Task instructions:
(A) According to the API design proposal for the reading list service, to which path should the client be navigated first in order to obtain the token?
(B) Check each statement against the API design proposal. Answer yes if it agrees and no if it does not, and quote the deciding words exactly. (i) The FxA server already handles several scopes. (ii) The excerpt attribute holds the first 200 words of the article. (iii) With Hawk, an attacker can replay requests.

Document segment:
---

API Design proposal

Reading list is a service to keep track of a list of articles to read. The state of the reading list is synchronized between devices.

Contents

Authentication
- Hawk
Data model
API
Batch operations
- POST /batch
- Massive operations
Server timestamps
Backoff indicators
Retry-After indicators
Error responses
API versioning
- Deprecation

Authentication

Use the OAuth token with this header:

Authorization: Bearer <oauth_token>

note:	This approach is straightforward, but implies the reading list API to check the token on the FxA server at each request. This could be avoided using Hawk, which would instead associate an encryption token by FxA user id.

Obtain the token

Navigate the client to /v1/fxa-oauth/login. There, a session cookie will be set, and the client will be redirected to a login form on the FxA content server
After submitting the credentials on the login page, the client will be redirected to /v1/fxa-oauth/token, where its session will be validated. Then, an OAuth token will be returned inside a JSON object:

{
    "token": "oihyvuh-fefe-ldpieo98963fyhrn"
}

Reading list scope

The reading list API will eventually have to handle a dedicated OAuth scope (e.g. readinglist, readinglist:read, readinglist:write). This will help users to delegate access to the readinglist to third party apps

So far the FxA server only handles the profile scope.

See https://github.com/mozilla-services/readinglist/issues/16.

Hawk

(Draft, undecided)

A Hawk token could be generated from a OAuth bearer token, a Basic auth login/password or a simple string.

Pros and cons

Session is persisted in the API, the bearer token is not checked at each request
If FxA is down, sessions may still allow to authenticate requests
User authentication could be decorrelated from Firefox Accounts
Clients could start using the API without FxA (e.g. single device)
Requests cannot be replayed by an attacker
Obtained Hawk tokens cannot be used anywhere else, contrary to Bearer token which can be reused within the whole FxA eco-system

Data model

Articles

Attribute	Type	Comment
`id`	UUID
`last_modified`	Timestamp	server timestamp
`url`	URL	valid (RFC)
`title`	String(1024)	1 character min.
`resolved_url`	URL
`resolved_title`	String(1024)
`excerpt`	Text	first 200 words of the article
`preview`	Text	URL to preview image of article
`status`	Enum	{0: OK, 1: archived, 2: deleted}
`favorite`	Boolean
`is_article`	Boolean
`word_count`	Integer
`unread`	Boolean
`added_by`	Device	device name (cf. issue #23)
`added_on`	Timestamp	device timestamp
`stored_on`	Timestamp	server timestamp
`marked_read_by`	Device	device name (cf. issue #23)
`marked_read_on`	Timestamp	device timestamp
`read_position`	Integer	Words read from the beginning

API

GET /

The returned value is a JSON mapping containing:

hello: the name of the service ("reading list")

---

Provided material:
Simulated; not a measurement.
{"formula": "LuNi2Sn", "space_group": "Fm-3m", "property": "Mössbauer parameters", "of": {"nucleus": "119Sn"}, "method": {"name": "r²SCAN", "program": "dft", "known_error": "In our tests its isomer shifts missed 27 measured ones by 0.12 mm/s on average, and its splittings were typically a quarter off, and too large for tin(II)."}, "notes": ["The parameters are for atoms at rest. Velocities are for the γ ray of 23.87 keV.", "The isomer shift is against CaSnO₃ or SnO₂, from the density at the nucleus by a straight line that is fitted to the measured shifts of 27 sites. How well it ranks similar crystals hasn't been tested.", "The values leave out spin–orbit coupling.", "The remaining notes are on the crystal's structure and ground state.", "A real form can lie above another if it is made at high pressure or temperature. DFT can also misrank two forms, as r²SCAN puts rutile above anatase, and hcp Co above bcc."], "caution": "The crystal's structure or ground state is in some doubt; see the notes after the results.", "values": {"sites": {"Sn": {"isomer_shift_mm_per_s": 1.34, "quadrupole_splitting_mm_per_s": 0}}}, "structure": {"cell": {"a": 6.342}, "sites": [["Lu", "4a", 0, 0, 0], ["Ni", "8c", 0.25, 0.25, 0.25], ["Sn", "4b", 0.5, 0.5, 0.5]], "relaxed_in": "r²SCAN", "starting_structure": "a measured one from the Crystallography Open Database"}, "ground_state": {"method": "r²SCAN", "program": "dft", "energy_above_hull_meV_per_atom": 40, "magnetic_order": "none"}, "notes_on_the_results": {"notes": ["By Löwdin's projections, Sn's valence shell holds 1.26 s and 3.17 p electrons. These counts move charge from anions to cations, so they compare only between sites with like neighbours, and to about 0.03 electron. In a few test crystals an s electron was worth about +3.6 mm/s of shift, and a p electron −0.4.", "The remaining notes are on the crystal's structure and ground state.", "The crystal lies 40 meV per atom above another structure of this formula, one from OQMD in space group P6_3/mmc."]}, "run_times": {"this_property": ["r²SCAN single point with electric field gradients, 2 runs (4 atoms): 23 s (18×18×18 k-mesh) and 43 s (25×25×25 k-mesh) on 4 vCPUs (AMD EPYC).", "r²SCAN single point (4 atoms, 15×15×15 k-mesh): 17 s on 4 vCPUs (AMD EPYC).", "Together these used 5.5 vCPU-minutes."]}}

---

Answers to the exercises:
(A) /v1/fxa-oauth/login

(B)
(i) No: "So far the FxA server only handles the profile scope."
(ii) Yes: "first 200 words of the article"
(iii) No: "Requests cannot be replayed by an attacker"